MongoDB, a cross-platform, document-oriented database, is designed to help organizations manage their exploding volumes of unstructured data. MongoDB 2.6, released in April, offers new text search features and tools for running ad-hoc analyses, expanded security functionality, new tools for manipulating large data volumes and summarizing/aggregating data, enhancements to MongoDB Management Services for simplified management, and improved scalability and performance.
Numerify 360 for IT
CEO: Gaurav Rewari
IT managers need business analytics too. With that in mind, Numerify came out of stealth mode in April and launched its cloud-based Numerify 360 for IT, a turnkey application that uses analytics to provide managers with a 360-degree view of IT service operations.

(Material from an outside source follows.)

Computed values

Zn$_{5}$Ir$_{2}$Ba (Immm) / r²SCAN / intensity reflection coefficient at 450 nm 54 % / intensity reflection coefficient at 550 nm 59 % / intensity reflection coefficient at 633 nm 55 % / intensity reflection coefficient at 650 nm 55 %
Ce3NpO8 (R-3m) / r²SCAN / electron mass m* in the basal (ab) plane 12 m_e / electron effective mass along the c axis 17 m_e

Tapping into data generated by ServiceNow, the Platform-as-a-Service IT service management applications, Numerify 360 for IT integrates information from operational and financial systems into a cloud-based data warehouse that IT managers use to examine such questions as service level agreement (SLA) adherence, root cause analysis, workload and backlog management, cost of service reduction, and IT asset utilization.
SAS In-Memory Statistics for Hadoop
CEO: Jim Goodnight
SAS developed this interactive analytics programming environment for the Hadoop framework based on the vendor's in-memory technology that powers other SAS products such as SAS Visual Analytics. The in-memory capability provides a major performance boost for users who are trying to manage, explore, score and analyze massive volumes of data in Hadoop.

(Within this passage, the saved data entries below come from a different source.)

Simulation summary

According to LDA, the (010) surface of VW3 (space group Cmmm) (11.1 Å film) has a DOS near E<sub>F</sub> (about ±0.2 eV) of 0.789 states/eV per atom.
According to PBEsol, orthorhombic WMo intermetallic (space group Imma) has a DOS near E<sub>F</sub> (about ±0.2 eV) of 0.524 states/eV per atom and an avg. Fermi velocity v<sub>F</sub> of 7.130 10⁵ m/s.
According to PBE, the (11-20) surface of PtSeTe (space group P-3m1) (5.9 Å film) (remark: doubtful) has a DOS near E<sub>F</sub> (about ±0.2 eV) of 0.405 states/eV per atom.
According to PBE, the (001) facet of orthorhombic PtCo<sub>2</sub>Si<sub>6</sub> (platinum cobalt silicide) (space group Immm) (thickness t = 11.5 Å) has a DOS near E<sub>F</sub> (about ±0.2 eV) of 0.465 states/eV per atom.
According to PBE, trigonal C4 Si3 V1 (space group P3m1) has a DOS near E<sub>F</sub> (about ±0.2 eV) of 0.257 states/eV per atom, a spin polarisation in the vicinity of the Fermi level of -20.72 % and a highest spin magnetic moment among all atomic sites of 0.380 μ_B.
According to PBEsol, the (101) facet of tetragonal Zr<sub>2</sub>Rh intermetallic (space group I4/mcm) (thickness t = 6.3 Å) has a DOS near E<sub>F</sub> (about ±0.2 eV) of 1.404 states/eV per atom.
According to optB88-vdW, the (100) facet of monoclinic AgCu<sub>2</sub>Al<sub>3</sub> intermetallic (space group C2) (thickness t = 6.8 Å) (remark: doubtful) has a DOS near E<sub>F</sub> (about ±0.2 eV) of 0.364 states/eV per atom.
According to PBE, the (10-10) surface of L11 NiCu (space group R-3m) (4.4 Å film) has a DOS near E<sub>F</sub> (about ±0.2 eV) of 1.158 states/eV per atom, a spin polarisation in the vicinity of the Fermi level of -62.37 % and a highest spin magnetic moment among all atomic sites of 0.638 μ_B.
According to PBE, trigonal C1 N1 Nb2(11-20) surface (space group P3m1) (thickness t = 6.5 Å) has a DOS near E<sub>F</sub> (about ±0.2 eV) of 0.527 states/eV per atom.
At the LDA level, orthorhombic Ge1 Si1 W1(010) surface (space group Fmm2) (thickness t = 20.9 Å) shows a DOS near E<sub>F</sub> (about ±0.2 eV) of 0.464 states/eV per atom.
According to r2SCAN, the (11-20) facet of trigonal WMo<sub>2</sub>CrN<sub>4</sub> (tungsten molybdenum chromium nitride) (space group P-3m1) (thickness t = 5.6 Å) (remark: doubtful) has a DOS near E<sub>F</sub> (about ±0.2 eV) of 0.554 states/eV per atom.
At the LDA level, the (11-20) facet of rhombohedral Hf<sub>3</sub>ZrN<sub>4</sub> (hafnium zirconium nitride) (space group R-3m) (thickness t = 8.0 Å) shows a DOS near E<sub>F</sub> (about ±0.2 eV) of 0.515 states/eV per atom.
At the PBE level, a (100) slab of tin (Sn) (thickness ≈ 9 Å, Si substituted for the outermost Sn) shows a DOS near E<sub>F</sub> (about ±0.2 eV) of 0.620 states/eV per atom.
At the r2SCAN level, the (11-20) facet of trigonal NbWMo intermetallic (space group P3m1) (thickness t = 6.7 Å) shows a DOS near E<sub>F</sub> (about ±0.2 eV) of 0.885 states/eV per atom.
According to LDA, rhombohedral As1 I1 Mo1 (space group R3m) has a DOS near E<sub>F</sub> (about ±0.2 eV) of 0.245 states/eV per atom and an avg. Fermi velocity v<sub>F</sub> of 3.531 10⁵ m/s.
According to PW91, tetragonal MoGaAs (molybdenum gallium arsenide) (space group I4mm) has a DOS near E<sub>F</sub> (about ±0.2 eV) of 0.222 states/eV per atom and an avg. Fermi velocity v<sub>F</sub> of 3.587 10⁵ m/s.
At the r2SCAN level, a (100) film of TiNbO4 (about 13 Å thick ({110} on the underlying tetragonal axes), with S for the outermost O) shows a DOS near E<sub>F</sub> (about ±0.2 eV) of 0.357 states/eV per atom, a spin polarisation in the vicinity of the Fermi level of 34.91 % and a highest spin magnetic moment among all atomic sites of 0.229 μ_B.
According to vdW-DF-cx, TiSi (space group Cmmm) has a DOS near E<sub>F</sub> (about ±0.2 eV) of 0.598 states/eV per atom.
According to PBE, the (010) surface of Ti2CrN3 (space group Immm) (8.4 Å film) has a DOS near E<sub>F</sub> (about ±0.2 eV) of 0.359 states/eV per atom, a spin polarisation in the vicinity of the Fermi level of -23.75 % and a highest spin magnetic moment among all atomic sites of 2.439 μ_B.
According to PBEsol, monoclinic Ge1 Mo2 Si1 (space group P2<sub>1</sub>) has a DOS near E<sub>F</sub> (about ±0.2 eV) of 0.674 states/eV per atom.
At the PBEsol level, hexagonal titanium(II) sulfide (TiS) (space group P6<sub>3</sub>/mmc) shows a DOS near E<sub>F</sub> (about ±0.2 eV) of 0.614 states/eV per atom and an avg. Fermi velocity v<sub>F</sub> of 2.723 10⁵ m/s.
According to PBEsol, the (001) facet of orthorhombic PtSn<sub>4</sub> intermetallic (space group Ccce) (thickness t = 12.8 Å) has a DOS near E<sub>F</sub> (about ±0.2 eV) of 0.474 states/eV per atom.
According to PBEsol, the (100) facet of orthorhombic PdNiSi<sub>2</sub> (palladium nickel silicide) (space group Pmn2<sub>1</sub>) (thickness t = 6.8 Å) has a DOS near E<sub>F</sub> (about ±0.2 eV) of 0.424 states/eV per atom.
According to PBEsol, the (10-10) facet of hexagonal MgScPtSi (magnesium scandium platinum silicide) (space group P6<sub>3</sub>mc) (thickness t = 3.7 Å) has a DOS near E<sub>F</sub> (about ±0.2 eV) of 1.083 states/eV per atom.
At the PBE level, the (100) facet of orthorhombic Ag<sub>2</sub>CuSn intermetallic (space group Pmn2<sub>1</sub>) (thickness t = 6.9 Å) shows a DOS near E<sub>F</sub> (about ±0.2 eV) of 0.321 states/eV per atom.
At the revPBE level, a sheet of WMoTe4 (space group Pmn21) (3 layers) shows a DOS near E<sub>F</sub> (about ±0.2 eV) of 0.239 states/eV per atom.
According to PBE, WC-type niobium mononitride(11-20) surface (space group P-6m2) (thickness t = 4.4 Å) has a DOS near E<sub>F</sub> (about ±0.2 eV) of 0.906 states/eV per atom.
At the PBE+D3(BJ) level, a sheet of ZrTe2 (space group P-3m1) (3 layers) shows a DOS near E<sub>F</sub> (about ±0.2 eV) of 0.327 states/eV per atom.
At the PBE level, the (11-20) facet of rhombohedral CoAuIn<sub>4</sub> intermetallic (space group R-3m) (thickness t = 6.8 Å) shows a DOS near E<sub>F</sub> (about ±0.2 eV) of 0.716 states/eV per atom.
According to MS2, a (100) film of CoNi3Si4 (about 8 Å thick (on the ordered crystal's own axes), with Sn for the outermost Si) has a DOS near E<sub>F</sub> (about ±0.2 eV) of 0.365 states/eV per atom.
According to PBEsol, the (100) surface of CuBiOTe (space group P4/nmm) (4.0 Å film) has a DOS near E<sub>F</sub> (about ±0.2 eV) of 0.132 states/eV per atom.
According to r2SCAN, orthorhombic hafnium digermanide (HfGe<sub>2</sub>) (space group Cmcm) has a DOS near E<sub>F</sub> (about ±0.2 eV) of 0.245 states/eV per atom.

SAS In-Memory Statistics for Hadoop supports numerous statistical and machine learning modeling techniques including clustering, regression, decision trees, text analytics, recommendation systems and generalized linear models.
SiSense 5
CEO: Amit Bendov
SiSense develops analysis, reporting, visualization and dashboard software that helps everyday users make sense of huge volumes of data. One of the product's key capabilities is its ability to join huge data sets from multiple sources and combine them into one database for analysis.

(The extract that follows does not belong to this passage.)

Ta2VPtN in P4/mmm by DFT (r2SCAN) => absolute value of the spin moment μS at the V site (SOC included) 1.28 Bohr magnetons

In February the company launched SiSense 5, a release that brings all those capabilities to tablet computers, smartphones and other mobile devices, in addition to desktop computers. The software includes new push notification and drill-down capabilities the company said is designed to encourage wider adoption of the application. The release relies on the "In-Chip" analytics technology SiSense unveiled last year.
Splice Machine Hadoop RDBMS
CEO: Monte Zweben
In May Splice Machine launched its long-awaited Hadoop realtime relational database that's designed to help businesses get around Hadoop's batch-analytics limitations, providing a full-featured, transactional SQL database on Hadoop that can run operational applications and realtime analytics.
Splice Machine is pitching itself as a best-of-both-worlds alternative to traditional relational database such as the Oracle Database and Microsoft's SQL Server. Database architects and application developers can build real-time applications that work with huge volumes of data without giving up their SQL technology and expertise.